If your salary hike this year was nowhere close to what you were hoping for, don’t let it leave you feeling left out: You are hardly the only one to be left high and dry.
With sales numbers falling all around, private sector salary growth in the country in 2018-19 was the worst in 10 years (since 2009-10), a Hindustan Times analysis of CMIE’s Prowess Database found.
This, along with relevant data from critical sectors, serves to provide a clear peek into the state of the Indian economy and the hands that run it: the worker.
Double whammy or triple?
Combined with rising unemployment, the fall in salary growth makes for a double whammy for the country’s jobs scene.
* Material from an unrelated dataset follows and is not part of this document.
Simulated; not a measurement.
{"material": "amorphous Si₅₁B₃₂Al₁₇ oxynitride with 9% N", "family": "silicate glasses and oxynitrides", "design": {"base": "Si", "second": "Al", "second_percent": 17, "third": "B", "third_percent": 32, "fourth": null, "fourth_percent": 0, "nitrogen": 9}, "nominal_atomic_percent": {"Al": 6.34, "B": 11.94, "N": 5.64, "O": 57.04, "Si": 19.03}, "method": "The learned potential PET-MAD-S 1.6 cooled 6 melts of about 100 atoms (starting temperature 4100 to 4500 K) at 110 to 120 K/ps, with its pressure corrected to DFT's, to 45% of their starting temperature, and then to 300 K in a few ps. r²SCAN+rVV10 then relaxed each glass's atoms and volume at 0 K. Springs kept the hot anions from pairing. So fast a quench leaves more disorder than a real glass has, and the composition may really crystallise or unmix. VASP then calculated the cells in r²SCAN+rVV10 at one k-point, without spin. A cell counts as relaxed if no force is over 0.15 eV/Å. A learned potential proposes how the ions follow a strain or a field, and directions in which it slides are pinned. That can leave one cell's modulus a fifth too high. The moduli are Voigt's averages, an upper bound. Neighbours are counted within 1.32 times the cation's usual distance to its three nearest anions, and their means are over the cations. The mean bond length averages each kind of bond's median. The formation energy is from the elements' crystals and molecules, whose runs had their own cutoff and k-meshes, with no correction. The electrons' responses are plain r²SCAN's. The spectrum is of independent electrons on a finer mesh, with the empty bands raised by HSE06's shift. Tauc's line is fitted where α is 30,000 to 200,000 per cm, and no gap is given where it ends well below the cells' lowest transitions. The index is at 633 nm, from ε∞ in a finite field, with that spectrum's dispersion.", "check_against_measurements": {"summary": "Against measurements on dense films and bulk glasses of oxides and oxynitrides, this method's mean error, and its root-mean-square error in a change, were: density 1% low and 5% (45 cases); Young's modulus 18% low and 21% (29 cases); index 1% high and 3% (34 cases); dielectric constant κ 3% low and 37% (76 cases); Tauc gap 13% low and 23% (31 cases, and 1 with no value). Over amorphous materials of all sorts, they were 1% high and 2% for 50 bond lengths, and 1% high and 13% for 53 coordination numbers. No formation energy or thermal conductivity was compared.", "properties": {"density": {"bar": "met", "least_change_taken_as_resolved": "12%"}, "Young's modulus": {"bar": "missed, with an error in a change of 21% (23% among films), against a bar of 11% and 64% for predicting no change", "least_change_taken_as_resolved": "26%"}, "refractive index": {"bar": "missed, with an error in a change of 4.1% among films, against a bar of 3.5% and 19% for predicting no change", "least_change_taken_as_resolved": "7%"}, "dielectric constant κ": {"bar": "missed, with an error in a change of 37% (45% among films), against a bar of 15% and 90% for predicting no change", "least_change_taken_as_resolved": "57%"}, "Tauc gap": {"bar": "missed, with an error in a change of 23%, against a bar of 9% and 39% for predicting no change", "least_change_taken_as_resolved": "26%"}, "mean bond length": {"bar": "missed, with an error in a change of 2.7% among films, against a bar of 2% and 22% for predicting no change", "least_change_taken_as_resolved": "4%"}, "mean coordination number": {"bar": "missed, with an error in a change of 13% (15% among films), against a bar of 10% and 69% for predicting no change", "least_change_taken_as_resolved": "17%"}}}, "caution": "Some of these results are doubtful; see the notes after them.", "density_g_per_cm3": {"mean": 2.25, "standard_error": 0.056, "cells": 6}, "youngs_modulus_gpa": {"mean": 66.242, "standard_error": 5.339, "cells": 6}, "refractive_index": {"mean": 1.53, "standard_error": 0.013, "cells": 4}, "static_dielectric_constant": {"mean": 4.371, "standard_error": 0.163, "cells": 4}, "tauc_gap_ev": {"mean": 6.659, "standard_error": 0.174, "cells": 4}, "mean_coordination": {"mean": 3.661, "standard_error": 0.018, "cells": 6}, "mean_bond_length_angstrom": {"mean": 1.588, "standard_error": 0.002, "cells": 6}, "formation_energy_ev_per_atom": {"mean": -2.648, "standard_error": 0.011, "cells": 6}, "reuss_lower_bound_on_youngs_modulus_gpa": 58.64, "neighbours": {"Al": {"N": {"number": 0.289, "median_distance_angstrom": 1.848}, "O": {"number": 3.658, "median_distance_angstrom": 1.74}}, "B": {"N": {"number": 0.528, "median_distance_angstrom": 1.438}, "O": {"number": 2.417, "median_distance_angstrom": 1.371}}, "N": {"Al": {"number": 0.324, "median_distance_angstrom": 1.848}, "B": {"number": 1.118, "median_distance_angstrom": 1.438}, "Si": {"number": 1.412, "median_distance_angstrom": 1.716}}, "O": {"Al": {"number": 0.406, "median_distance_angstrom": 1.74}, "B": {"number": 0.509, "median_distance_angstrom": 1.371}, "Si": {"number": 1.199, "median_distance_angstrom": 1.621}}, "Si": {"N": {"number": 0.421, "median_distance_angstrom": 1.716}, "O": {"number": 3.596, "median_distance_angstrom": 1.621}}}, "spectrum": {"note": "Near and below the gap it includes the defect states that so fast a quench leaves.", "photon_energy_ev": [5.7, 6.2, 6.7, 7.2, 7.7, 8.2, 8.7, 9.2, 9.7], "epsilon_2": [0.004, 0.031, 0.064, 0.125, 0.267, 0.511, 0.841, 1.006, 1.331]}, "notes_on_the_results": {"known_limit": "Over the 6 cells of amorphous Si₅₁B₃₂Al₁₇ oxynitride with 9% N, 5 of the 72 B atoms have only two neighbours. The learned potential's fast quench often leaves such atoms, so boron's coordination here, and the properties that depend on it, needn't be a real glass's.", "remarks": ["HSE06's highest filled and lowest empty levels at Γ, which may be a defect's, lie 5.84, 5.17, 5.49, 5.21 eV apart in the cells. It puts the six levels on each side of the gap 1.04 eV further apart, on average, than r²SCAN does.", "Tauc's line is fitted to the cells' mean r²SCAN spectrum of independent electrons, raised by that much, where α is 30,000 to 200,000 cm⁻¹. α first reaches 10,000 cm⁻¹ at 6.60 eV and 100,000 cm⁻¹ at 8.10 eV.", "The cells' own indices are 1.512, 1.565, 1.534, 1.511, and those cells' mean density is 2.255 g/cm³."]}, "run_times": ["melt and quench on the learned potential PET-MAD-S 1.6 (with VASP's single points, to correct its pressure), 6 runs (99 to 102 atoms): 7,510 to 9,007 s each on 4 vCPUs (AMD EPYC).", "r²SCAN+rVV10 relaxation in VASP, 6 runs (99 to 102 atoms): 261 to 1,174 s each on 16 vCPUs (AMD EPYC, Intel Xeon).", "r²SCAN response to a field in VASP, 4 runs (99 to 102 atoms): 1,263 to 1,694 s each on 16 vCPUs (AMD EPYC).", "r²SCAN+rVV10 force constants in VASP, 4 runs (99 to 102 atoms): 577 to 804 s each on 16 vCPUs (AMD EPYC).", "r²SCAN+rVV10 elastic constants in VASP, 6 runs (99 to 102 atoms): 670 to 1,300 s each on 16 vCPUs (AMD EPYC).", "HSE06 levels in VASP, 4 runs (99 to 102 atoms): 113 to 207 s each on 16 vCPUs (AMD EPYC, Intel Xeon).", "r²SCAN optical spectrum in VASP, 4 runs (99 to 102 atoms): 429 to 822 s each on 16 vCPUs (AMD EPYC, Intel Xeon).", "r²SCAN response to a field in VASP (again, by damped steps, as the Born charges had missed their sum rule) (99 atoms): 1,649 s on 16 vCPUs (AMD EPYC)."]}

The Periodic Labour Force Survey (PLFS) 2017-18 has found that the all-India unemployment rate is now 6.1%, which is an all-time high — highest among male workers since 1977-78, and highest for the female since 1983.
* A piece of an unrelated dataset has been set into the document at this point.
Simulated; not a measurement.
{"capacitor": "A film of wurtzite AlN (0001), 8 cation planes thick, at the polar bulk's lattice, between Zr-ended ZrB₂(0001) electrodes", "model": "It's a periodic stack of one domain at 0 K, with coherent interfaces that start abrupt, though the search may move their outermost anions. One slab of the electrode joins the film's top to the next image's bottom, which shorts the capacitor. The cell's area is 8.3 Å², each plane has 1 of the film's cations, and the electrodes are strained onto it. Unless a change is named, the film starts stoichiometric, in whole bilayers. Polarisation is counted from the flat, layered form's, so it points to the metal-polar face.", "method": "Plane-wave PAW DFT in VASP 6.6.1 at 520 eV, with 16 irreducible k-points, Gaussian smearing of 0.15 eV and no spin. For each face the learned potential PET-MAD proposed structures, from a basin-hopping search of the registry and the outermost atoms' places, at one orientation of the electrode. The whole stack's atoms and its third cell vector were then relaxed in r²SCAN+rVV10, with PET-MAD proposing the steps. Every other method is a single point on that structure. A barrier is the distance from the Fermi level to the film's band edge, extrapolated to its outermost cations along the straight line of the electrostatic potential at its middle's atoms, whose slope is the field. r²SCAN+rVV10's edges are those of a crystal that repeats the film's middle, on a Γ-centred mesh and without spin–orbit coupling. Each other method's edges are those, moved by its difference from r²SCAN+rVV10 in the bulk. r²SCAN+rVV10, PBEsol, LDA and RPBE, whose gaps are too small, are each self-consistent in the whole stack, as is TASK, whose gap is wider. The values with HSE06's edges keep r²SCAN+rVV10's potential and Fermi level in the stack. Here HSE06 is also self-consistent in the whole stack, electrode included, on a coarser mesh of 6 irreducible k-points. Its difference from r²SCAN+rVV10 on that mesh is added to r²SCAN+rVV10's values on the usual one. A hybrid isn't reliable in metals, so neither HSE06 value is a reference for the other. As a second code, Quantum ESPRESSO 7.5 repeats PBEsol on the same structure and k-points, with PseudoDojo's norm-conserving pseudopotentials at 84 Ry.", "known_errors": "These ideal interfaces miss our marks against measured ones, which are rough, oxidised and full of defects. So far 46 barriers with HSE06's edges are a mean of 0.5 eV (22%) off, and their changes between electrodes 0.4 eV (92%), with 75% of signs right. In GaN the Fermi level always came out too near the valence band, by up to 1.2 eV. In our own tests, HSE06 in the whole stack differed from its edges alone by a mean of 0.14 eV, and by up to 0.5 (16%). An electrode twice as thick moved two stacks' barriers by up to 0.07 eV (3%), and Quantum ESPRESSO matched VASP's PBEsol barriers to a mean of 0.01 eV (under 1%). Faces of nearly the same energy can have very different barriers, and the search can miss a lower one. In 19 cases that were searched again, 17 ended within 0.04 J/m² and about 0.2 eV (11%) in their barriers. Two, on NbN and TaC, differed by 0.5 and 0.9 J/m², the first with a barrier 0.8 eV (24%) away. Between HfO₂, Hf₀.₅Zr₀.₅O₂ and ZrO₂ on one electrode, beyond the usual shift between those films, a fifth of the barriers differed by over 0.25 eV (13% of their mean), and the worst by 2 eV, which can reverse the change on switching. So such a difference may come from the face that was found, and not from the film or electrode.", "numerical_checks": "The relaxation took 4 DFT points, and left a largest force of 0.023 eV/Å. A single point with spin ended with no moment over 0.05 µB. A finer k-mesh moves PBEsol's barriers by up to 0.038 eV (0.9% of its gap), and the voltage across the film from 2.052 to 2.083 V (by 1%).", "the_film's_bulk": {"lattice": "stress-free", "atoms_in_its_cell": 4, "that_cell's_r²SCAN+rVV10_edges_A": [3.101, 3.101, 4.968], "angles_deg": [90.0, 90.0, 120.0], "gaps_eV": {"r²SCAN+rVV10": 4.93, "PBEsol": 4.22, "LDA": 4.32, "RPBE": 4.34, "TASK": 6.01, "HSE06": 5.67}, "the_polar_phase's_r²SCAN+rVV10_polarisation_across_the_film_uC_per_cm2": 135.2, "its_PBEsol_optical_permittivity": 4.7}, "the_electrodes": {"crystal": "AlB₂-type ZrB₂", "face": "Zr-ended ZrB₂(0001)", "r²SCAN+rVV10_bulk_a_b_c_A": [3.165, 3.165, 3.546], "principal_strains_to_fit_the_film_percent": [-2.0, -2.0], "atomic_planes": 7, "atoms_in_its_first_plane": {"Zr": 1}}, "outcome_polarised_upwards": "It stays polar, with 104% of the bulk's polarisation across its middle.", "barriers_at_the_bottom_and_top_eV": {"HSE06's edges on r²SCAN+rVV10's line-up": {"for_electrons": [0.79, 2.93], "for_holes": [4.94, 2.8]}, "r²SCAN+rVV10": {"for_electrons": [0.69, 2.84], "for_holes": [4.29, 2.15]}, "PBEsol": {"for_electrons": [0.35, 2.4], "for_holes": [3.93, 1.88]}, "LDA": {"for_electrons": [0.44, 2.49], "for_holes": [3.93, 1.89]}, "RPBE": {"for_electrons": [0.42, 2.48], "for_holes": [3.97, 1.91]}, "TASK": {"for_electrons": [1.35, 3.62], "for_holes": [4.72, 2.45]}, "HSE06 in the whole stack": {"for_electrons": [0.8, 3.07], "for_holes": [4.92, 2.66]}, "PBEsol in Quantum ESPRESSO": {"for_electrons": [0.33, 2.39], "for_holes": [3.93, 1.87]}}, "upward_field_in_the_film_MV_per_cm": {"r²SCAN+rVV10": 12.3, "PBEsol": 11.7, "LDA": 11.7, "RPBE": 11.8, "TASK": 13.0, "HSE06 in the whole stack": 13.0, "PBEsol in Quantum ESPRESSO": 11.8}, "barriers_on_the_coarser_mesh_eV": {"r²SCAN+rVV10": {"for_electrons": [0.66, 2.74], "for_holes": [4.32, 2.24]}, "HSE06": {"for_electrons": [0.77, 2.98], "for_holes": [4.95, 2.75]}}, "run_times": ["search for an interface's structure with the learned potential PET-MAD, 2 runs (18 atoms): 93 to 110 s each on 32 vCPUs (AMD EPYC).", "first relaxation of a capacitor with the learned potential PET-MAD (26 atoms): 9 s on 8 vCPUs (Intel Xeon).", "PBEsol single points of a capacitor, and of a crystal that repeats its film's middle, in Quantum ESPRESSO (26 atoms): 210 s on 32 vCPUs (AMD EPYC)."]}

In fact, it could be a triple whammy of sorts when one takes into account the fact that hiring is becoming more and more lukewarm by the day, a Care Ratings survey has revealed.
With banks, insurance companies, carmakers and logistics & infrastructure players hiring less and less, India’s jobs scene — with unemployment at a 45-year high — is looking increasingly gloomy with hiring activity slowing across most sectors.
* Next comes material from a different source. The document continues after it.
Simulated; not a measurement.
{"formula": "BaBi2B4O10", "space_group": "P2_1/c", "property": "point defect", "of": {"defect": "F on O's site", "site": ["O", "4e", 0.4385, 0.124, 0.4054]}, "method": {"name": "HSE06 supercell at one k-point, with the atoms held where r²SCAN left them after a search in PBEsol, and corrected for its size", "program": "VASP 6.6.1, with our DFT code for the band gap and the permittivities, and pydefect 0.10.1 for the correction"}, "notes": ["Only the nearest neighbours are listed, so longer bonds may be left out.", "The remaining notes are on the crystal's structure and ground state.", "With spin–orbit coupling a gap in r²SCAN is usually too narrow, so it needn't be nearer the real one than the gap without."], "caution": "Some of these results are doubtful; see the notes after them.", "values": {"host_band_gap_eV": 4.7, "stable_charges": [1, 0, -1], "transition_levels": [{"charges": "+1/0", "above_valence_band_eV": 3.79, "below_conduction_band_eV": 0.91}, {"charges": "0/-1", "above_valence_band_eV": 3.93, "below_conduction_band_eV": 0.77}]}, "structure": {"cell": {"a": 10.173, "b": 6.392, "c": 12.491, "beta": 102.99}, "sites": [["Ba", "4e", 0.1276, 0.0936, 0.3765], ["Bi", "4e", 0.273, 0.6493, 0.6283], ["Bi", "4e", 0.4834, 0.178, 0.6169], ["B", "4e", 0.0063, 0.1094, 0.1048], ["B", "4e", 0.1971, 0.1292, 0.659], ["B", "4e", 0.2166, 0.5842, 0.3276], ["B", "4e", 0.3879, 0.2049, 0.8297], ["O", "4e", 0.0556, 0.5818, 0.6374], ["O", "4e", 0.0889, 0.2353, 0.5766], ["O", "4e", 0.1264, 0.6641, 0.3996], ["O", "4e", 0.1323, 0.0083, 0.73], ["O", "4e", 0.2733, 0.5024, 0.0966], ["O", "4e", 0.2874, 0.7272, 0.7982], ["O", "4e", 0.2889, 0.2124, 0.2257], ["O", "4e", 0.313, 0.0653, 0.8885], ["O", "4e", 0.4385, 0.124, 0.4054], ["O", "4e", 0.4959, 0.0965, 0.7901]], "relaxed_in": "r²SCAN", "starting_structure": "a calculated one from the Materials Project"}, "ground_state": {"method": "r²SCAN", "program": "our DFT code", "energy_above_hull_meV_per_atom": 0, "magnetic_order": "none"}, "notes_on_the_results": {"notes": ["Charges from +1 to −1 were calculated, in a supercell of 136 atoms whose images lie 12.0 Å apart. There, at one mean-value k-point, away from Γ, VASP relaxed twelve defect structures with PBEsol, and then, with r²SCAN, the best at each charge that the defect held. A relaxation stops, often at its first step in the second functional, once it is predicted to gain under 4 meV more in the first or 8 meV in the second, and that gain is counted. One that runs out of steps may have up to 50 meV left. The size correction (after Kumagai and Oba) uses a static permittivity of 11.1 to 16.0 by axis. Of three sites it is on the one that is lowest at a charge of +1, by 0.53 and 0.96 eV in PBEsol. Its other charges were started only there, and on another site its levels may differ. Of the ten sites that O has, only three were calculated.", "VASP then ran HSE06 on four of the defect's structures and on the perfect cell, with the atoms held. Those are the states that were stable in r²SCAN or might become so, and the hybrid hasn't tested any other charge. The valence-band top is the perfect cell's highest level, moved by r²SCAN's step from its k-point to the true top, and the gap of 4.7 eV is HSE06's by our DFT code. These values leave out spin–orbit coupling, which narrows the ground state's gap by 0.41 eV.", "As the Fermi level rises through the gap, the defect's charge goes from +1 to 0, then −1. (+1/0) lies 3.79 eV above the valence-band top and 0.91 eV below the conduction-band bottom. (0/−1) lies 3.93 eV above the valence-band top and 0.77 eV below the conduction-band bottom.", "Counting from the valence-band top, the study from r²SCAN's energies, in the same gap, has (+1/0) at 3.48 eV; (0/−1) unsettled at 4.32 eV. That study's energy at a charge of 0 isn't plain r²SCAN's, whose self-interaction tends to spread a carrier. The trapped electron's energy is taken from its orbital, as calculated in the same structure without that carrier.", "At a charge of +1, it has 1 B at 1.55 Å, where O had 1 B at 1.46 Å and 1 Bi at 2.13 Å (of which 1 Bi is now 2.44 Å away). At a charge of 0, with one unpaired electron and 51% of the atoms' spin on one Bi, it has 1 B at 1.49 Å, where O had 1 B at 1.46 Å and 1 Bi at 2.13 Å (of which 1 Bi is now 2.62 Å away). At a charge of −1, it has 1 B at 1.47 Å, where O had 1 B at 1.46 Å and 1 Bi at 2.13 Å (of which 1 Bi is now 2.73 Å away).", "With self-interaction taken out, the study in r²SCAN traps an electron 1.22 eV from the conduction-band bottom, at a charge of 0. Methods can differ by half an eV or more on such a carrier, even on one structure.", "The charge 0 is stable by only 0.07 eV, which is within this method's error, so it may not be stable at all. In the study in r²SCAN, the last electron at a charge of −1 is bound hardly more deeply, if at all, than one that traps itself in the perfect crystal, which gains 0.56 eV with its self-interaction avoided. So it may belong or pass to the host, and that charge may not be stable. In such a compound of Bi, HSE06's gap may be too wide as well as too narrow, and the levels' depths err with it.", "The remaining notes are on the crystal's structure and ground state.", "The ground state's band edges weren't searched for again with spin–orbit coupling, so its gap with that may be too wide.", "Without spin–orbit coupling, a wide gap in r²SCAN of an oxide of Bi is typically within about 10% of the measured edge of absorption."], "on_the_method": {"known_error": "Twenty donors' levels were 0.13 eV from measured ones on average, but the eight deeper than 0.1 eV were 0.3 off and the worst 1.2."}}, "run_times": {"this_property": ["Our DFT code, r²SCAN single point (68 atoms, 18 k-points): 20 s on 16 vCPUs (AMD EPYC).", "Our DFT code, HSE06 single point with band energies (68 atoms, 12 k-points, bands at 2 k-points): 6.1 min on 32 vCPUs (AMD EPYC).", "Our DFT code, r²SCAN single point with band energies (68 atoms, 30 k-points, bands at 4 k-points): 18 s on 16 vCPUs (AMD EPYC).", "Our DFT code, r²SCAN DFPT Γ-point phonons, permittivity and Born charges with their ground state (68 atoms, 18 k-points, further k-points of its own for the field's response): 7.0 min on 16 vCPUs (AMD EPYC).", "pydefect, finite-size charge corrections, 19 runs: 2 to 10 s each on 4 vCPUs, summing to 75 s.", "Its runs, timed or not, include those on the perfect crystal, and the semilocal search for the defect's structures."]}}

According to PLFS, the 2017-18 number of the unemployed at 28.5 million is more than double that of 2011-12 when the number stood at 10.8 million. The number used to be around 10 million during the period between 1999-2000 and 2011-12.
During the time between 2011-12 and 2017-18, 18 million people were added to the labour force even as just 0.5 million net jobs were created, which is being cited as one of the main reasons why joblessness in India is now this acute.
(No) Pay hike is telling a story
According to CMIE, the overall tepid business environment was the main culprit behind sinking growth in corporate India’s pay hikes. Numbers from the database — which lists data on salary and sales for the 10 years ending 2018-19 of as many as 4,953 companies — showed that sales of these companies slumped for four fiscals at a stretch beginning 2012-13.
2016-17 witnessed a bit of a recovery and so did 2017-18, but it turned out to be temporary. As the recovery failed to take firm root, it may have prompted the decision to cut salary bills as companies small and big doubled down on cost cutting to keep their finances stable, the data suggests.
In 2018-19, the percentage share of salaries in total sales revenue falling for the first time in seven years. Sales revenue during the year also fell significantly — after adjusting for inflation the 2018-19 numbers came in at 3 per cent, down a good 1.5 per cent from the previous year’s levels.
Rising joblessness could also be one of the reasons behind companies cutting down on their wage bills, analysts say. With job scarcity at 45-year high — as PLFS has found — employers are probably taking advantage of decreasing bargaining power of workers to delay salary hikes.
Consequences for the broader economy
In the 4,953 companies in the CMIE database, growth in sales revenue and nominal wage for 2018-19 stood at 9% and 6%, respectively. When adjusted for inflation, these two numbers translate to 3% and 0.53% for growth in sales and salary levels.
This slump could have serious consequences for the Indian economy. Combined, the 4,953 companies in the CMIE database paid Rs 10.26 lakh crore worth of salaries in 2018. That roughly translates to almost 13 per cent of India’s total private consumption (according to 2018-19 data).
It has the potential to trigger a vicious cycle as bad as any in recent memory — scarce jobs and de-growth in sales and salary could spell trouble for demand, which in turn could put a lid on future growth in sales, salary and job generation.
Has such a cycle already begun? It isn’t certain yet — but red flags have been up for a while after the economy found itself in a five-year trough in the March quarter.